Value Proposition Formulation Diagram
Peter Thomson, a digital strategist, developed his Value Proposition Canvas model, which is now used by many companies and is especially useful for those new to the field.
The program consists of two basic segments – the first helps to better understand the product or service, and the second focuses on the emotional component, namely understanding the feelings of customers.
Analyze the product
This step is simply a description of the product, its main features, purposes and benefits. You can skip this step if the product is in a consumer domain. But if it’s something brand new, you should describe all of its features.
Be clear about how the product will improve the customer’s life to better articulate the benefits.
This step deals with the emotional side of buying a product, not its practical value.

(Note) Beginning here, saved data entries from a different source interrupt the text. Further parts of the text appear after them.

{"compound": "Pd(111) on GeO2(100) (rutile structure)", "method": "ML-r²SCAN+rVV10 with HSE06 band edges", "Schottky barrier height for electrons [eV]": 0.00}
{"compound": "titanium nitride (001)/corundum-type alumina (11−20) stack", "method": "ML-r²SCAN+rVV10 with HSE06 band edges", "Schottky barrier height for electrons [eV]": 2.53}
{"compound": "cobalt aluminide (110)/sodium fluoride (110) stack", "method": "ML-r²SCAN+rVV10 with HSE06 band edges", "Schottky barrier height for electrons [eV]": 2.82}
{"compound": "iridium (111)/strontium fluoride (111) stack", "method": "ML-r²SCAN+rVV10 with HSE06 band edges", "Schottky barrier height for electrons [eV]": 4.30}
{"compound": "lead (001)/Sr-ended strontium hafnate (101) stack", "method": "ML-r²SCAN+rVV10 with HSE06 band edges", "Schottky barrier height for electrons [eV]": 2.81}
{"compound": "CuAu (101)/α-cristobalite-type silica (101) stack", "method": "ML-r²SCAN+rVV10 with HSE06 band edges", "Schottky barrier height for electrons [eV]": 4.11}
{"compound": "Cd(0001) on MgCO3(10−14) (calcite structure)", "method": "ML-r²SCAN+rVV10 with HSE06 band edges", "Schottky barrier height for electrons [eV]": 2.33}
{"compound": "zinc (0001)/calcium fluoride (111) stack", "method": "ML-r²SCAN+rVV10 with HSE06 band edges", "Schottky barrier height for electrons [eV]": 3.68}
{"compound": "palladium (001)/aluminum nitride (10−10) stack", "method": "ML-r²SCAN+rVV10 with HSE06 band edges", "Schottky barrier height for electrons [eV]": 3.61}
{"compound": "Ag(001) on La2SiO5(100) (X1 oxyorthosilicate structure)", "method": "ML-r²SCAN+rVV10 with HSE06 band edges", "Schottky barrier height for electrons [eV]": 2.88}
{"compound": "iridium (001)/barium sulfate (001) stack", "method": "ML-r²SCAN+rVV10 with HSE06 band edges", "Schottky barrier height for electrons [eV]": 4.63}
{"compound": "Ni(001) on Ti-ended CaTiO3(010) (orthorhombic perovskite structure)", "method": "ML-r²SCAN+rVV10 with HSE06 band edges", "Schottky barrier height for electrons [eV]": 0.57}
{"compound": "Os(0001) on LaScO3(100) (orthorhombic perovskite structure)", "method": "ML-r²SCAN+rVV10 with HSE06 band edges", "Schottky barrier height for electrons [eV]": 2.49}
{"compound": "rhenium (0001)/barium fluoride (110) stack", "method": "ML-r²SCAN+rVV10 with HSE06 band edges", "Schottky barrier height for electrons [eV]": 3.41}
{"compound": "zinc (0001)/calcium tungstate (112) stack", "method": "ML-r²SCAN+rVV10 with HSE06 band edges", "Schottky barrier height for electrons [eV]": 1.18}
{"compound": "tantalum (110)/magnesium silicon nitride (100) stack", "method": "ML-r²SCAN+rVV10 with HSE06 band edges", "Schottky barrier height for electrons [eV]": 2.60}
TiNaCsF<sub>6</sub> (Pc, no. 7) was studied in ML-HSE06, where its estimated band gap equals 7.0 eV.

Within ML-HSE06, ZrTmYFr<sub>2</sub>Se<sub>6</sub> (Cm, no. 8) (remark: 4f levels left out) is found to have an estimated band gap of 2.0 eV.

SrTlBF<sub>6</sub> (P312, no. 149) was studied in ML-HSE06, where its estimated band gap equals 6.5 eV.

ZrUAsS4Br2Cl3 (P-1) was studied in ML-HSE06, where its estimated band gap equals 2.6 eV.

Pa<sub>2</sub>CrAlO<sub>8</sub> (Cmmm, no. 65) was studied in ML-HSE06, where its estimated band gap equals 3.8 eV.

Within ML-HSE06, Mo<sub>4</sub>LaKO<sub>12</sub> (P4/mmm, no. 123) is found to have an estimated band gap of 0.0 eV.

K<sub>4</sub>Cs<sub>2</sub>Ge<sub>3</sub>Te<sub>12</sub> (Cmce, no. 64) was studied in ML-HSE06, where its estimated band gap equals 1.4 eV.

Ba4Mg4PAs3F4 (P4mm) was studied in ML-HSE06, where its estimated band gap equals 2.1 eV.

Still, impressions are a central element that will help define the essence of a brand and its positioning in the market.
Analyze the target audience
As considerate as we may think we are, emotions are often the main drivers of our decisions. For example, when buying shoes, we tend to choose famous brands like Adidas or Nike, not anonymous companies. When it comes to cars, people dream of Ferraris or Lamborghinis, not just vehicles to get from one place to another.
People always have needs. And your strategy is to find them as quickly as possible. Sometimes you can do it even faster than the customers themselves. How? The problem is that some people don’t know what their needs are. This is called latent needs. Thus, the sooner you recognize the latent needs of customers, the sooner your product will be purchased by them.

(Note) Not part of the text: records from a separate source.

Task: estimate the ML-r2SCAN result for MgTa6Ti2MnNb2 (space group P-1).
Answer: bulk modulus 147 GPa

Task: estimate the ML-r2SCAN result for La5Al2 (space group Ibam, No. 72).
Answer: bulk modulus 36 GPa

Q: What does ML-DD-RSH-CAM give for H_{i} in BaCu2O2 (space group I41/amd, No. 141) (remark: further charges may be stable)?
A: The ε(+/0) − Ev is 2.4 eV.

Q: What does ML-HSE06 give for VW3C2 (space group Pc, No. 7)?
A: The predicted Eg is 0.0 eV.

C2H5LiO2 (Pbca), (110) surface
functional: ML-RPBE
CH3 adsorption energy (RPBE): 1.92 eV

Ta2CdTe2Ir(10-10) (#187)
functional: ML-r2SCAN
Ead of H using r²SCAN: -0.78 eV

Ca8Pt2Si(100) (#8)
functional: ML-RPBE
ΔE_N (RPBE): -1.00 eV

chromium niobate(100) (#109)
functional: ML-r2SCAN
Ead of N using r²SCAN: 1.50 eV

Sc2AgZn (Fm-3m), (221) surface
functional: ML-r2SCAN
E_ads of H2O (r2SCAN): -1.02 eV

Ca2SeO5(10-1) (#15)
functional: an ML model of the study of adsorption in HSE06 (starting from r²SCAN+rVV10's structures)
E_ads(O) from HSE06: 3.23 eV

Fe5Co24(001) (#2)
functional: ML-r2SCAN
Ead of H using r²SCAN: -0.62 eV

CoRu2As2(001) (#139)
functional: ML-RPBE
ΔE_N (RPBE): 0.83 eV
Neural-network predictions for known or invented materials (not simulated directly):

According to ML-DFT-r2SCAN, monoclinic Cu3 Pd2 [C2/m, no. 12] has a compression modulus of 170 GPa.

At the ML-DFT-r2SCAN level, SrLaGe3 [I-42d] shows a compression modulus of 54 GPa.

At the ML-r2SCAN+rVV10 level, C15H17NaHf2O2Nb [P-1] shows a compression modulus of 14.9 GPa.

According to ML-DFT-r2SCAN, Sr2InSbO6 [I-43m] has a compression modulus of 147 GPa.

When purchasing a particular product or service, people often doubt whether it is worth paying their money for. Where is the guarantee that the purchase will meet all requirements? Replacing any product you are used to with a new one is associated with the so-called “change pain”. So, show your clients that this process won’t be painful.

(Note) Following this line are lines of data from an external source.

A fitted model's guesses for possibly hypothetical materials

formula & symmetry & system & method & remark & result \\
\hline
tetragonal Mn$_{3}$Sb & I4/mmm & - & ML-r²SCAN, quasi-harmonic to first order & - & r²SCAN orientation-averaged coefficient of linear thermal expansion at 300 K 19.1 ppm/°C \\
(001)-oriented tetragonal Nb$_{2}$MgNa$_{2}$O$_{7}$ surface & I4/mmm & - & ML-r²SCAN+rVV10 & - & ionization potential 5.26 eV \\
CuAu(101) on O-ended PtCoO2(0001) (delafossite structure) & - & - & ML-r²SCAN+rVV10 & this method failed a lab check & interfacial work of separation 2.37 J/m2 \\
amorphous Zr77S20In3 oxide & - & - & ML-r²SCAN+rVV10 & a learned potential made the glass & Young's modulus 107 GPa \\
fcc Pt(100)/tetragonal BaSrTi$_{2}$O$_{6}$(110) [perovskite (100)] stack & - & - & ML-r²SCAN+rVV10 with HSE06 band edges & this method failed a lab check & electron barrier height 0.64 eV \\
triclinic NdB$_{2}$O$_{4}$Cl & P-1 & - & ML-DFT (r2SCAN) & - & shear modulus μ 41.2 GPa \\
BP(110)/CrB interface & - & - & ML-DFT (r2SCAN) & - & interface energy E$_{int}$ 2.79 J/m2 \\
SrCdB8O14 & Pmn21 & - & ML-DFT (r2SCAN) & - & estimated VBM–CBM gap 5.19 eV \\
(101)-oriented tetragonal V$_{2}$SiLa surface & P4/mmm & - & ML-DFT (r2SCAN) & - & surface energy per unit area 1.31 J/m2 \\
(10-2)-oriented monoclinic GaAlTeSe$_{2}$O$_{10}$ surface & P2$_{1}$/c & from the bulk band edges & ML-DFT (r2SCAN) & - & ionization potential 7.84 eV \\
anti-ThCr2Si2-type Gd$_{2}$BiO$_{2}$(101) grown on hexagonal WSe$_{2}$(0001) & - & - & ML-r²SCAN+rVV10 & this method failed a lab check & interfacial work of separation 0.54 J/m2 \\
triclinic YPS$_{4}$ & P-1 & - & ML-hybrid DFT (HSE06) & - & estimated VBM–CBM gap 3.02 eV \\
Dy2Si2O7 & Fd-3m & - & ML-r²SCAN and HSE06 & - & optical dielectric constant 3.69 \\
orthorhombic YCa$_{3}$O$_{3}$N & Pna2$_{1}$ & - & ML-DFT (r2SCAN) & - & bulk modulus B$_{0}$ 102 GPa \\
SnO2 & P3221 & (10-10) surface & ML-DFT (r2SCAN) & - & surface energy per unit area 0.89 J/m2 \\
orthorhombic Ca$_{12}$Al$_{2}$Fe$_{4}$Sb$_{6}$Au$_{3}$ & Pmmn & - & ML-DFT (r2SCAN) & - & enthalpy of formation -0.77 eV atom⁻¹ \\
monoclinic SnNi$_{3}$U$_{4}$C$_{8}$ & C2 & - & ML-DFT (r2SCAN) & - & estimated VBM–CBM gap 0.00 eV \\
tetragonal PdCa$_{2}$F$_{2}$ & I4/mmm & - & ML-DFT (r2SCAN) & - & enthalpy of formation -2.78 eV atom⁻¹ \\
bilayer SbTe2 & - & - & ML-r²SCAN+rVV10 & this method failed a lab check & work of adhesion 0.362 J/m2 \\
interface of AlAs with In$_{0.3125}$Al$_{0.5625}$Ga$_{0.125}$P, (001) orientation, at the in-plane lattice constant of GaAs & - & - & ML-HSE06 with spin–orbit coupling & this method failed a lab check & ΔE$_{c}$ (In$_{0.3125}$Al$_{0.5625}$Ga$_{0.125}$P relative to AlAs) -0.09 eV \\
interface of MgSSe (Se fraction 0.1875) with ZnSeTe (Te fraction 0.125), (001) orientation, at the in-plane lattice constant of Si$_{0.5}$Ge$_{0.5}$ & - & - & ML-HSE06 with spin–orbit coupling & this method failed a lab check & ΔE$_{v}$ (MgS$_{0.8125}$Se$_{0.1875}$ relative to ZnSe$_{0.875}$Te$_{0.125}$) -1.62 eV \\
trigonal AlFeKCl$_{6}$ & P312 & - & ML-DFT (r2SCAN) & - & enthalpy of formation -1.71 eV atom⁻¹ \\
melt-quenched amorphous Ni-Fe-Zn (31 at.% Fe and 29 at.% Zn, balance Ni) & - & - & ML-DFT (r2SCAN) & a learned potential made the glass & density 8.26 g/cm³ \\
NbCu4 & Fmmm & (111) surface & an ML model of the study of adsorption in HSE06 (starting from r²SCAN's structures) & - & ΔE_O* (HSE06) -1.27 eV \\
(211)-oriented tetragonal In$_{2}$Ta$_{3}$ surface & P4/mbm & - & ML-DFT (r2SCAN) & - & surface energy per unit area 1.67 J/m2 \\
melt-quenched amorphous W-Mo-Ge (33 at.% Mo and 28 at.% Ge, balance W) & - & - & ML-DFT (r2SCAN) & a learned potential made the glass; the modulus is about 15% above a fully relaxed glass's & Young's modulus 170 GPa \\
orthorhombic Ba$_{3}$P$_{4}$(010) grown on tetragonal PrOI(001) & - & - & ML-r²SCAN+rVV10 & this method failed a lab check & interfacial work of separation 0.24 J/m2 \\
Sr5Y3Sc3As2O14 & P1 & - & ML-DFT (r2SCAN) & - & electron effective mass m* 1.13 m₀ \\
Be15FeO16 & Cm & - & ML-HSE06+D3 & - & enthalpy of formation -2.81 eV atom⁻¹ \\
manganese(IV) carbonate (Mn(CO3)2) & P2_1/c & - & ML-r²SCAN+U & without LO-TO splitting & maximum zone-center phonon frequency (no LO-TO splitting) 1534 cm^-1 \\
amorphous Sb41Y30Al29 oxide & - & - & an ML model of a learned potential & - & density 4.47 g/cm³ \\
Ca3Sb2(NH3)12S8·2NH3 & P-1 & - & ML-r²SCAN+rVV10 & - & enthalpy of formation -0.56 eV atom⁻¹ \\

Components of the Effective Value Proposition
Of course, there are no universal formulas, since all companies are different and offer unique values to their customers. Still, an approximate scheme for beginner businessmen might look like this.
- A catchy title to catch the buyer’s attention. It is best if the phrase is easy to remember.
- A subtitle which provides a brief explanation of what you offer, how you do it and why your product is important.
- Visual elements: videos, images, graphics. Note that people tend to remember pictures faster than words.
- Lists which include the main characteristics of your offer.
When everything is ready and you can’t wait to share your ideas with people, the next question could be: “what channels should I use to communicate my offer to the public?” And here is the answer. Since we live in a digitized world, almost all platforms are online:
- social media pages (your value proposition should be the most visible element for people to understand where they stand);
- website home page (place it above any other detailed information);
- product packaging (it’s a good idea to always remind buyers why they chose you);
- leaflets (it may seem a bit outdated, but sometimes paper brochures work, especially if they are handed out at conferences, meetings or other events).
When starting a business, focus on both the practical and the emotional. Remember that you are selling your product or service to real people who have problems, needs and wants. So, formulating a unique value proposition is the first step to reaching your audience.